One thing is clear, however: If you do need to start from scratch, or debug a neural network model that doesn’t seem to be learning, it can be immensely helpful to understand the low-level details of how your neural network works – specifically, back-propagation. With this assignment, you’ll have the opportunity to linger on these low-level implementation details. Every major neural network type (RNNs, CNNs, Resnets, etc.) can be implemented using the basic framework we’ll develop in this assignment.
To help things along, we1 have designed a minimalist framework for computation graphs and put together some support code. The intent is for you to read, or at least skim, every line of code provided, so that you’ll know you understand all the crucial components and could, in theory, create your own from scratch. In fact, creating your own computation graph framework from scratch is highly encouraged – you’ll learn a lot.
1Philipp Meerkamp, Pierre Garapon, and David Rosenberg
1
2 Computation Graph Framework
To get started, please read the tutorial on the computation graph framework we’ll be working with. (Note that it renders better if you view it locally.) The use of computation graphs is not specific to machine learning or neural networks. Computation graphs are just a way to represent a function that facilitates efficient computation of the function’s values and its gradients with respect to inputs. The tutorial takes this perspective, and there is very little in it about machine learning, per se.

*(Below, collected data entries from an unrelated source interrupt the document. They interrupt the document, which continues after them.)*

H -1.138 -1.453 2.366
H -2.251 -0.481 1.843
H 0.866 2.199 -0.237
H 1.526 1.398 0.945
H -1.878 1.703 -1.062
H -1.775 1.951 0.468
O 0.198 3.806 -0.509
H 0.773 4.582 -0.444
H -0.377 3.811 0.294
O 1.955 1.168 2.631
H 2.711 1.548 3.102
H 1.141 1.411 3.136
O -0.987 -3.06 2.88
H -0.325 -3.149 3.582
H -0.61 -3.549 2.105
O 3.456 0.644 -1.359
H 2.672 0.978 -0.851
H 4.15 1.314 -1.274
O 2.176 -0.21 -3.614
H 2.761 0.098 -2.881
H 2.42 -1.137 -3.76
O -0.565 1.571 3.507
H -0.875 0.742 3.053
H -0.91 1.536 4.412
O -0.055 -4.345 0.65
H 0.727 -4.893 0.815
H 0.242 -3.664 0.002
O -1.84 -1.94 -3.257
H -1.276 -1.146 -3.088
H -2.59 -1.617 -3.779
O -1.2 2.6 -2.507
H -0.691 3.228 -1.943
H -1.667 3.126 -3.173
O -1.46 3.278 1.594
H -2.228 3.796 1.878
H -1.156 2.77 2.389
O 3.342 -1.916 -0.482
H 3.596 -1.02 -0.812
H 4.139 -2.465 -0.498
O -3.852 -0.32 0.825
H -4.777 -0.059 0.94
H -3.395 0.42 0.361

A dissolved species (6 C, 14 H, 1 Mn, 3 N and 5 O atoms, charge +1, sextet), relaxed in B3LYP-D4 in a continuum of water:
29
pbc="F F F"
Mn 0.097 -2.073 -0.563
C -0.743 1.881 0.822
C -1.477 2.943 1.395
C -0.835 4.166 1.501
C 0.506 4.352 1.052
C 1.237 3.321 0.488
C 0.595 2.067 0.374
N 1.021 0.873 -0.121
N 0.003 0.036 0.022
N -1.07 0.582 0.577
H -2.504 2.802 1.739
H -1.364 5.016 1.938
H 0.962 5.339 1.16
H 2.264 3.464 0.145
O 2.206 -1.425 -1.042
O -0.621 -1.685 -2.64
O -1.961 -2.006 0.362
O 0.837 -2.864 1.388
O 0.161 -4.16 -1.243
H 2.14 -0.457 -0.841
H -2.712 -2.218 -0.214
H 1.723 -2.568 1.653
H -1.313 -2.269 -2.992
H 0.696 -4.783 -0.725
H 2.483 -1.487 -1.97
H 0.269 -2.684 2.155
H -2.03 -1.036 0.558
H 0.369 -4.345 -2.174
H -0.94 -0.782 -2.805

A dissolved species (6 C, 16 H, 1 Mn, 3 N and 6 O atoms, charge +1, sextet), relaxed in B3LYP-D4 in a continuum of water:
32
pbc="F F F"
Mn -0.495 0.072 -1.844
C 0.069 -0.331 2.463
C -0.248 -0.644 3.804
C 0.735 -0.415 4.752
C 2.012 0.113 4.399
C 2.336 0.424 3.089
C 1.342 0.195 2.111
N 1.332 0.388 0.764
N 0.137 0.003 0.34
N -0.65 -0.433 1.312
H -1.225 -1.048 4.076
H 0.534 -0.642 5.802
H 2.75 0.273 5.189
H 3.314 0.827 2.819
O -0.93 2.263 -1.755
O -2.28 0.063 -3.319
O 1.76 0.825 -1.82
O 0.356 -0.059 -3.994
O -0.078 -2.127 -1.885
O -2.473 -0.438 -0.623
H -1.865 2.506 -1.66
H -0.466 2.751 -1.056
H -2.197 0.623 -4.107
H -3.12 0.32 -2.908
H 1.862 1.744 -2.109
H 1.921 0.827 -0.838
H 1.312 -0.222 -3.983
H -0.016 -0.734 -4.583
H -0.318 -2.614 -2.689
H -0.441 -2.646 -1.15
H -2.895 -1.274 -0.874
H -2.076 -0.59 0.276

A dissolved species (6 C, 12 H, 1 Mn, 3 N and 4 O atoms, charge +1, sextet), relaxed in B3LYP-D4 in a continuum of water:
26
pbc="F F F"
Mn -0.614 -2.213 0.226
C 0.372 1.888 0.509
C 0.563 3.157 1.101
C 1.001 4.177 0.274
C 1.252 3.964 -1.115
C 1.07 2.728 -1.709
C 0.622 1.676 -0.877
N 0.348 0.37 -1.14
N -0.038 -0.156 0.015
N -0.042 0.701 1.027
H 0.371 3.32 2.164
H 1.161 5.175 0.688
H 1.597 4.807 -1.719
H 1.262 2.566 -2.772
O -2.604 -2.925 -0.098
O 0.765 -3.749 0.787
O -1.021 -1.524 2.296
O -0.036 -2.234 -1.915
H -2.767 -3.61 -0.768
H -3.15 -3.164 0.67
H 1.056 -4.39 0.117
H 0.612 -4.26 1.6
H -0.69 -0.592 2.255
H -0.549 -1.952 3.028
H 0.161 -1.275 -2.07
H -0.703 -2.486 -2.573

A dissolved species (6 C, 14 H, 1 Mn, 3 N and 5 O atoms, charge +1, sextet), relaxed in B3LYP-D4 in a continuum of water:
29
pbc="F F F"
Mn 0.657 0.746 1.478
C -0.876 -0.779 -2.462
C -1.418 -1.776 -3.291
C -1.681 -2.992 -2.679
C -1.419 -3.218 -1.299
C -0.886 -2.233 -0.484
C -0.614 -0.992 -1.091
N -0.094 0.177 -0.591
N -0.026 1.056 -1.546
N -0.484 0.512 -2.667
H -1.616 -1.599 -4.348
H -2.103 -3.806 -3.273
H -1.648 -4.198 -0.876
H -0.682 -2.397 0.574
O 2.745 0.098 0.832
O 0.175 -0.877 2.565
O 1.254 2.685 0.348
O -1.291 1.889 1.846
O 1.639 1.859 3.223
H 3.374 0.818 0.668
H 0.846 3.497 0.688
H 0.478 -0.864 3.484
H 1.999 2.735 3.009
H -1.746 1.663 2.674
H -0.506 1.064 -3.525
H -1.215 2.856 1.856
H 1.058 2.007 3.987
H 3.197 -0.498 1.45
H 0.885 2.566 -0.55

A dissolved species with 12 outer waters (6 C, 38 H, 1 Mn, 3 N and 17 O atoms, charge +1, sextet), relaxed in B3LYP-D4 in a continuum of water:
65
pbc="F F F"
Mn -0.279 -0.958 -0.419
C -0.915 3.325 -0.366
C -1.503 4.567 -0.69
C -1.046 5.674 0.004
C -0.027 5.573 0.997
C 0.559 4.361 1.32
C 0.101 3.225 0.618
N 0.457 1.913 0.686
N -0.288 1.267 -0.191
N -1.124 2.068 -0.848
H -2.283 4.645 -1.451
H -1.472 6.657 -0.21
H 0.294 6.482 1.513
H 1.34 4.282 2.079
O 1.756 -0.908 -1.304
O -1.023 -0.881 -2.519
O -2.386 -0.789 0.378
O 0.66 -1.605 1.47
O -0.689 -3.216 -0.583
H 2.505 -0.867 -0.649
H -2.755 -1.674 0.614
H 1.22 -0.891 1.877
H -0.986 -1.755 -2.965
H 0.105 -3.685 -0.233
H 1.887 -0.128 -1.91
H 0.016 -1.887 2.166
H -2.95 -0.393 -0.326
H -0.745 -3.473 -1.531
H -1.945 -0.556 -2.552
O -2.804 -3.359 1.216
H -2.084 -3.517 0.567
H -2.328 -3.116 2.039
O 2.223 1.507 4.805
H 1.451 1.23 5.325
H 2.985 1.218 5.331
O 3.796 -0.762 0.461
H 3.324 -0.309 1.203
H 4.008 -1.646 0.798
O -0.429 2.013 -3.635
H -0.789 1.198 -4.018
H -0.788 2.019 -2.719
O -0.415 -3.456 -3.302
H -0.664 -4.127 -3.954
H 0.563 -3.524 -3.176
O 2.172 -3.347 -2.405
H 2.085 -2.405 -2.108
H 2.975 -3.379 -2.947
O 2.103 1.251 -2.865
H 1.224 1.547 -3.211
H 2.648 1.093 -3.651
O -3.267 0.586 -1.8
H -2.597 1.273 -1.536
H -4.074 1.061 -2.047
O 1.783 -3.984 0.403
H 2.145 -3.795 -0.486
H 1.648 -3.109 0.824
O -1.281 -2.218 3.29
H -1.628 -1.292 3.336
H -1.072 -2.48 4.199
O 2.162 0.473 2.231
H 2.198 0.82 3.151
H 1.57 1.089 1.703
O -2.098 0.35 2.864
H -2.953 0.649 3.208
H -2.275 0.079 1.932

A dissolved species with 12 outer waters (6 C, 40 H, 1 Mn, 3 N and 18 O atoms, charge +1, sextet), relaxed in B3LYP-D4 in a continuum of water:
68
pbc="F F F"
Mn -0.37 0.019 -0.537
C -0.154 -0.457 3.835
C -0.437 -0.98 5.115
C 0.333 -0.51 6.167
C 1.362 0.456 5.971
C 1.649 0.976 4.719
C 0.873 0.502 3.64
N 0.893 0.793 2.308
N -0.052 0.054 1.744
N -0.705 -0.704 2.612
H -1.226 -1.719 5.265
H 0.152 -0.885 7.177
H 1.938 0.792 6.838
H 2.437 1.716 4.569
O -0.89 2.158 -0.661
O -1.918 -0.615 -2.174
O 1.878 0.671 -0.238
O 0.651 -0.047 -2.681
O 0.022 -2.139 -0.348
O -2.644 -0.108 0.562
H -1.847 2.319 -0.466
H -0.364 2.7 -0.015
H -2.494 0.112 -2.514
H -2.511 -1.301 -1.81
H 2.123 1.533 -0.653
H 1.88 0.843 0.73
H 1.389 -0.7 -2.791
H -0.116 -0.439 -3.132
H 0.114 -2.678 -1.178
H -0.629 -2.605 0.229
H -3.084 -0.914 0.213
H -2.426 -0.308 1.49
O 0.464 -3.559 -2.588
H -0.174 -3.355 -3.289
H 1.278 -3.054 -2.827
O -1.716 -3.064 1.532
H -1.43 -2.257 2.043
H -1.428 -3.832 2.047
O 0.783 3.439 1.036
H 1.471 3.452 0.341
H 0.958 2.623 1.554
O 1.41 2.353 -3.714
H 1.174 1.435 -3.425
H 1.972 2.254 -4.497
O -3.606 2.266 -0.383
H -3.459 1.389 0.039
H -3.699 2.059 -1.338
O 2.439 3.136 -1.297
H 3.38 3.354 -1.366
H 2.132 2.968 -2.223
O 3.749 -1.322 -0.54
H 3.364 -1.916 0.143
H 3.174 -0.524 -0.461
O -3.379 -2.503 -0.608
H -2.903 -2.925 0.142
H -4.28 -2.859 -0.595
O 2.627 -1.912 -2.902
H 3.136 -1.775 -2.054
H 3.272 -1.875 -3.624
O -3.29 1.571 -3.094
H -2.553 2.197 -3.314
H -3.871 1.546 -3.868
O -1.167 3.278 -3.19
H -0.328 3.037 -3.636
H -1.002 2.989 -2.264
O 2.176 -2.656 1.355
H 2.093 -2.04 2.099
H 1.405 -2.452 0.777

To see how the framework can be used for machine learning tasks, we’ve provided a full imple- mentation of linear regression. You should start by working your way through the __init__ of
the LinearRegression class in linear_regression.py. From there, you’ll want to review
the node class definitions in nodes.py, and finally the class ComputationGraphFunction in graph.py. ComputationGraphFunction is where we repackage a raw computation graph into something that’s more friendly to work with for machine learning. The rest of linear_regression.py is fairly routine, but it illustrates how to interact with the ComputationGraphFunction.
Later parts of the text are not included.